§ Things to do
1. Which women does the article on moving to New York City quote by name? List every one, along with her college or university and graduation year.
2. According to the article on moving to New York City, in what field did Jamie Kravitz move to the city to work?
3. Do these statements agree with the article on moving to New York City? Reply yes or no to each and quote the words that decide it. (a) Rachel Cisto came from a large city. (b) Jamie Kravitz moved to New York after graduation. (c) Rachel Cisto's top tip is to keep calm.
══ Page extract ══
5 Things to Know If Moving to New York City Scares You

New York City might be your dream city. New York City might also scare the living crap out of you. It’s okay, you can say it. Although NYC is a dream for some people, there are plenty of people who aren’t as excited to make the move to the Big Apple. But for many people starting or advancing their careers, it’s a necessary transition. Knowing that New York can be scary, we talked to three women about their experiences with the big city, and here’s what they recommend.

1. Try it out first

If you, like so many people, are on the fence about NYC, start out slow: with an internship. This way, you can test out living in the city for a few months and then decide whether it truly is or isn’t for you.

Jamie Kravitz, a 2017 graduate of Emerson College, says she was scared to move to New York until she did an internship. “I realized it’s not so scary after all!” she says. “I made the move here after graduation to work in digital media, and I’ve quickly grown to love the lifestyle! For anyone who is nervous, I would suggest applying to summer internships in the city in order to get a taste of NY before moving here post-grad.” So if just up-and-moving to New York City sounds like a lot to you, look into trying out an internship first.

Related: How to Hunt for a Last-Minute Summer Internship

2. Don’t panic!

New York is a big city with a lot going on all the time. For some, this is one of New York’s most exciting qualities. For others, this is one of New York’s most anxiety-inducing qualities. If you find that even the idea of living in New York makes your heart start racing out of fear and nervousness, take a deep breath and trust that you can make it work.

“My top tip is ‘keep calm and you'll figure it out,’” Rachel Cisto, a 2015 graduate of University of Hartford, says. “The city seems terrifying — especially for someone like me who came from a tiny town — but it's relatively straightforward.” Sometimes making the leap to move anyplace new, but especially New York, is all about trusting that you’ll be okay.  

3. Get to know your colleagues

Although New York City can scare people for a lot of reasons, one reason might be being lonely. But Kristen Perrone, a 2017 graduate of Siena College, says that getting to know the people you work with can prevent this.

“Chances are that a good majority of them, particularly if you work for a newer company with a lot of other young millennial staffers, are not from New York/the Westchester or Long Island area,” she says. “Taking that dive into the unknown is scary, but making connections with people you have to see every day will make the transition smoother and get you excited about making plans that will introduce you to true city life.”
═══
══ Given information ══
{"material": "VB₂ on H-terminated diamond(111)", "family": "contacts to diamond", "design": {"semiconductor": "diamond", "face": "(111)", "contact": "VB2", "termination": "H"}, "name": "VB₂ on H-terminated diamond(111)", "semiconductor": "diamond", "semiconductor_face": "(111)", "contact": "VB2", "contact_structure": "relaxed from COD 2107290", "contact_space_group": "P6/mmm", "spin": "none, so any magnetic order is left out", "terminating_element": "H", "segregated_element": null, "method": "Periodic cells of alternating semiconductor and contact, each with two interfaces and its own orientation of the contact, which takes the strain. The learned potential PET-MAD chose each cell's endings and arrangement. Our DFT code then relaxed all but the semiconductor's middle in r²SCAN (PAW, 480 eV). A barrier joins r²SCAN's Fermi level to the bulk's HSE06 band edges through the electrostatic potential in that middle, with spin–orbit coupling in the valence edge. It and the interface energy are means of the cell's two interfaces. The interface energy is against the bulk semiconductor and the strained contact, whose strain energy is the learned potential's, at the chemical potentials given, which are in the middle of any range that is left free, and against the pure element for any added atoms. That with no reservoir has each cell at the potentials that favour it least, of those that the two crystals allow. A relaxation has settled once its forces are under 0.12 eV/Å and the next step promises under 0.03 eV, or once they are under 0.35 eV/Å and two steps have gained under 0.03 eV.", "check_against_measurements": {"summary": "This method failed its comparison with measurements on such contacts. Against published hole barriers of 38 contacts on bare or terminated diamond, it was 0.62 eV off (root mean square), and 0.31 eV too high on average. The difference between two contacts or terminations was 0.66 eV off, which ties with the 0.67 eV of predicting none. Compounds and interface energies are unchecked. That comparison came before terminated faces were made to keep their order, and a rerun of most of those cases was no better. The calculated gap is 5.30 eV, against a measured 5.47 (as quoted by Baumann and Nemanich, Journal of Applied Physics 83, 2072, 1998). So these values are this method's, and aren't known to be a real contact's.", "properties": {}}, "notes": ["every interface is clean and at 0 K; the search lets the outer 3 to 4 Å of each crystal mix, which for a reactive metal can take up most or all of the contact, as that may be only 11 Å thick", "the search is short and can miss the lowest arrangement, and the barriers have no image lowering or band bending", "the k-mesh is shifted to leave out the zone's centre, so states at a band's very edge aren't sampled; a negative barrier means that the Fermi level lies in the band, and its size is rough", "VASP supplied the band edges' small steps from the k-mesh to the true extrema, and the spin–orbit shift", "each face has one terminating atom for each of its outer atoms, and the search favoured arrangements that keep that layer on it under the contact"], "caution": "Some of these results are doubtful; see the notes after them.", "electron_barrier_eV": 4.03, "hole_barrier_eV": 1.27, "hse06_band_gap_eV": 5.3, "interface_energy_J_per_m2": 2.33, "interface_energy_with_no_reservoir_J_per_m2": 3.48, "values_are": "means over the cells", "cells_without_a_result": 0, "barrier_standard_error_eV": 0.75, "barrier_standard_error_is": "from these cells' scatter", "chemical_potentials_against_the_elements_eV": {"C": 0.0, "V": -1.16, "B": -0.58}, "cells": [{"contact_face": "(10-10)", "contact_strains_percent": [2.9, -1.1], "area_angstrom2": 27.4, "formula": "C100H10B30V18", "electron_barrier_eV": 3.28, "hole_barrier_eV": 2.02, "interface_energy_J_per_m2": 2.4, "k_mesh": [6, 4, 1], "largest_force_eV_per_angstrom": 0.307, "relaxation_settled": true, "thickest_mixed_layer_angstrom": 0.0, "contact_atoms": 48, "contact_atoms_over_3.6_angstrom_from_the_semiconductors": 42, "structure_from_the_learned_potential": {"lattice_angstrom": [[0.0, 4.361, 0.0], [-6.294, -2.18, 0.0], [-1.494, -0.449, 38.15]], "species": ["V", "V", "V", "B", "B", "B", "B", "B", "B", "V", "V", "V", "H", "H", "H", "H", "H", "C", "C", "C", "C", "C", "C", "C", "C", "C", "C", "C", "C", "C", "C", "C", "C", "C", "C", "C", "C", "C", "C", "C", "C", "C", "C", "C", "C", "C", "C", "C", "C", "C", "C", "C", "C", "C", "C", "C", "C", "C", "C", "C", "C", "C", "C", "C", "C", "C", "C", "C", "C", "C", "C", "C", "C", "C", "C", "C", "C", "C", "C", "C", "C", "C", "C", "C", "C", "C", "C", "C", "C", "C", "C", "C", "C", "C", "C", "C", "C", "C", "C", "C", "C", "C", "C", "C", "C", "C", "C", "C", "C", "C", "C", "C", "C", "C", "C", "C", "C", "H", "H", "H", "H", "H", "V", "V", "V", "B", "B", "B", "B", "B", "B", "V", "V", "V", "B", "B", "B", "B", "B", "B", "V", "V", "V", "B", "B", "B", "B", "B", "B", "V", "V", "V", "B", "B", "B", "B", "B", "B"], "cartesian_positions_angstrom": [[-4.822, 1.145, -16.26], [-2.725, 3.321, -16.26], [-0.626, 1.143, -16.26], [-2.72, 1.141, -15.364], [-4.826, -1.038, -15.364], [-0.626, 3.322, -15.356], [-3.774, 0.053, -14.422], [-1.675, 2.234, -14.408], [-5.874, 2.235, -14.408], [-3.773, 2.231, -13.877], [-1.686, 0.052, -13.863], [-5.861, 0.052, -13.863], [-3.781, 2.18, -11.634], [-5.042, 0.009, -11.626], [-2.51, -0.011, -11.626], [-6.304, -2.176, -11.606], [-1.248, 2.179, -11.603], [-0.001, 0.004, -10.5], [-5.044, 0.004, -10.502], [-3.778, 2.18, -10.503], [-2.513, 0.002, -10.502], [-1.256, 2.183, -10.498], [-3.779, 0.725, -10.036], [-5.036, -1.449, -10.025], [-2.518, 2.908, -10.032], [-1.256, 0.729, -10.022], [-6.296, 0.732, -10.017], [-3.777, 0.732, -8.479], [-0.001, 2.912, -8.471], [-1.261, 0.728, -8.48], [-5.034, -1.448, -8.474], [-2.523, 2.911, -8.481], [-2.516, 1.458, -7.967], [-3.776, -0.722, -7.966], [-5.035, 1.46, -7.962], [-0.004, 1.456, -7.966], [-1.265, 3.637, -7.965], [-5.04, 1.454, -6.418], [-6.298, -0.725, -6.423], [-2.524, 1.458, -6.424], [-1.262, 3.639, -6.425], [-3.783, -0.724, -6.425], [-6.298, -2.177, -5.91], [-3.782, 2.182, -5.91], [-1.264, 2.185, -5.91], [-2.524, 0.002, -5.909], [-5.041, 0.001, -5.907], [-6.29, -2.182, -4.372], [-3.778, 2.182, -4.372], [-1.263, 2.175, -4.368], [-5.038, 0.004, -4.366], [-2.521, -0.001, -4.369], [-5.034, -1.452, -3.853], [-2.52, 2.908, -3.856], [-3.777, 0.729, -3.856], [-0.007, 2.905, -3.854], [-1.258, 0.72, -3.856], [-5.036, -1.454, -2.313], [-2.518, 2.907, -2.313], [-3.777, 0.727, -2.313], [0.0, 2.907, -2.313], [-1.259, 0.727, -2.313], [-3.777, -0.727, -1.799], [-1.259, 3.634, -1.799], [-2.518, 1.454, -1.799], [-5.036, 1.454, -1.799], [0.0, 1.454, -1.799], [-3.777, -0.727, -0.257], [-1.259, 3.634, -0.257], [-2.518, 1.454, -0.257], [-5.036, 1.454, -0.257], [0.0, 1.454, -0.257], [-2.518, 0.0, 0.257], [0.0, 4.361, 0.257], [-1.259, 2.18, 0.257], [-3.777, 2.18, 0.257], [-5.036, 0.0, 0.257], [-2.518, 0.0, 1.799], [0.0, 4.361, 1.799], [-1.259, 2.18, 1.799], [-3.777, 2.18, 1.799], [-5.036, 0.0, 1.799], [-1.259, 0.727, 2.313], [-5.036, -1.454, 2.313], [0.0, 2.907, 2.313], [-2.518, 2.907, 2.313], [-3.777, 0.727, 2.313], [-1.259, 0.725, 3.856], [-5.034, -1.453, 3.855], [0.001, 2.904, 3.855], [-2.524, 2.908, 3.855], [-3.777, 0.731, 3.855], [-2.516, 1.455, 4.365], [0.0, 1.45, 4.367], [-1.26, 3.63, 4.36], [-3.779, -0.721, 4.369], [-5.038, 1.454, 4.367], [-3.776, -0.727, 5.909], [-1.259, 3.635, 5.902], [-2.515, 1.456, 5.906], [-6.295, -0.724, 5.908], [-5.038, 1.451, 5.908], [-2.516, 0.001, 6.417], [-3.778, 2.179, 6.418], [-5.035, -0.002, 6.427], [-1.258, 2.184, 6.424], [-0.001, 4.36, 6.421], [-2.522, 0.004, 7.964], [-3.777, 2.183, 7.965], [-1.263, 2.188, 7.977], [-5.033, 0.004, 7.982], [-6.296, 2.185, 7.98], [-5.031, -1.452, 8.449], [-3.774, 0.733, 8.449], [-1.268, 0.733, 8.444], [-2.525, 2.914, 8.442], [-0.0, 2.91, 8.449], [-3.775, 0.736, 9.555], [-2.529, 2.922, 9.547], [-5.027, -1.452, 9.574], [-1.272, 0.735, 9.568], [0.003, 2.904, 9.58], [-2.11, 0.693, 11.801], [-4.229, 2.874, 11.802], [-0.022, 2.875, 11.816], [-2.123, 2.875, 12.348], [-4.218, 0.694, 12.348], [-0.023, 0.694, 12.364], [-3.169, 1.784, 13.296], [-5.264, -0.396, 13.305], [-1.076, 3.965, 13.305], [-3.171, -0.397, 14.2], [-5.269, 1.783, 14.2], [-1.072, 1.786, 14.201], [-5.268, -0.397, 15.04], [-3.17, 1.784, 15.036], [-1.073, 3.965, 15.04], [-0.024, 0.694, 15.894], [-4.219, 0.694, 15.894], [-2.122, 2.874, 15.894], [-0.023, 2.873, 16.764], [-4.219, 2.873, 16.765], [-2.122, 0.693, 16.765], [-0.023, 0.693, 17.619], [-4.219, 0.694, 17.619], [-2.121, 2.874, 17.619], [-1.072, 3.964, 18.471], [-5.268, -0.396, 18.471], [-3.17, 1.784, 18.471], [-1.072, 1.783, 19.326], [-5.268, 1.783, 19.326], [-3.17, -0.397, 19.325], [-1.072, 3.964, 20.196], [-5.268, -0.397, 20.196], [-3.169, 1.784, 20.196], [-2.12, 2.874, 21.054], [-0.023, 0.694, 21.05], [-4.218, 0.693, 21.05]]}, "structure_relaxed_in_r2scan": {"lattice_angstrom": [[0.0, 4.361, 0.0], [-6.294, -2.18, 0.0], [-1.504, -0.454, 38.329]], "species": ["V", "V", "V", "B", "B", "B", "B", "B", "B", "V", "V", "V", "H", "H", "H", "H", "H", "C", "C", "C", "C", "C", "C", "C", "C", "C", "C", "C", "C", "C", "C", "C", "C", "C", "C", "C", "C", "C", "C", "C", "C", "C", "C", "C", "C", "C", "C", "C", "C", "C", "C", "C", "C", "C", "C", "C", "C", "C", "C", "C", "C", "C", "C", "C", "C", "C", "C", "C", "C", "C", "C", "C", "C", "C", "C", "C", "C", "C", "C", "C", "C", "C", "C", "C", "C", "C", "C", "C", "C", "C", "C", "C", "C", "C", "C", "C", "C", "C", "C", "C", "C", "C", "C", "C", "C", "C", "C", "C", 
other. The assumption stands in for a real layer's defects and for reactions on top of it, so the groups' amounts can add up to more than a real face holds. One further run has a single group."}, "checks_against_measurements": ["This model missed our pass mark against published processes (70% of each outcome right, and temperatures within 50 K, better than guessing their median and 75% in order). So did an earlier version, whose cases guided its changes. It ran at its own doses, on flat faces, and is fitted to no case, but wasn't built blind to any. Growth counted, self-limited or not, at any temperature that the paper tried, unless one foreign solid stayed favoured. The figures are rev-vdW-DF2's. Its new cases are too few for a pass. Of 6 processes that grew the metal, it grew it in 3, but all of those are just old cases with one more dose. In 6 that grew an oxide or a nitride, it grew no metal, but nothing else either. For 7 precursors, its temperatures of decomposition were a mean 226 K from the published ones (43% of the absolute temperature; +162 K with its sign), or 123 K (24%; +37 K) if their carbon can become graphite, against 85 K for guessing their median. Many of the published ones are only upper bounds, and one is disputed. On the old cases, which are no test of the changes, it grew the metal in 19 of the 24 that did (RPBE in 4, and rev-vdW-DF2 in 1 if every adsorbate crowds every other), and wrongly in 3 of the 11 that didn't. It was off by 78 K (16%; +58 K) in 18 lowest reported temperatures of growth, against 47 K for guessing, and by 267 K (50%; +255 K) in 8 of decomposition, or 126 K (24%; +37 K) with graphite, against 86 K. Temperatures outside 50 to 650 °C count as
═══
§ List of answers
1.
- Jamie Kravitz, Emerson College, 2017
- Rachel Cisto, University of Hartford, 2015
- Kristen Perrone, Siena College, 2017

2. Digital media.

3.
(a) No: "someone like me who came from a tiny town"
(b) Yes: "I made the move here after graduation"
(c) Yes: "My top tip is ‘keep calm and you'll figure it out,’"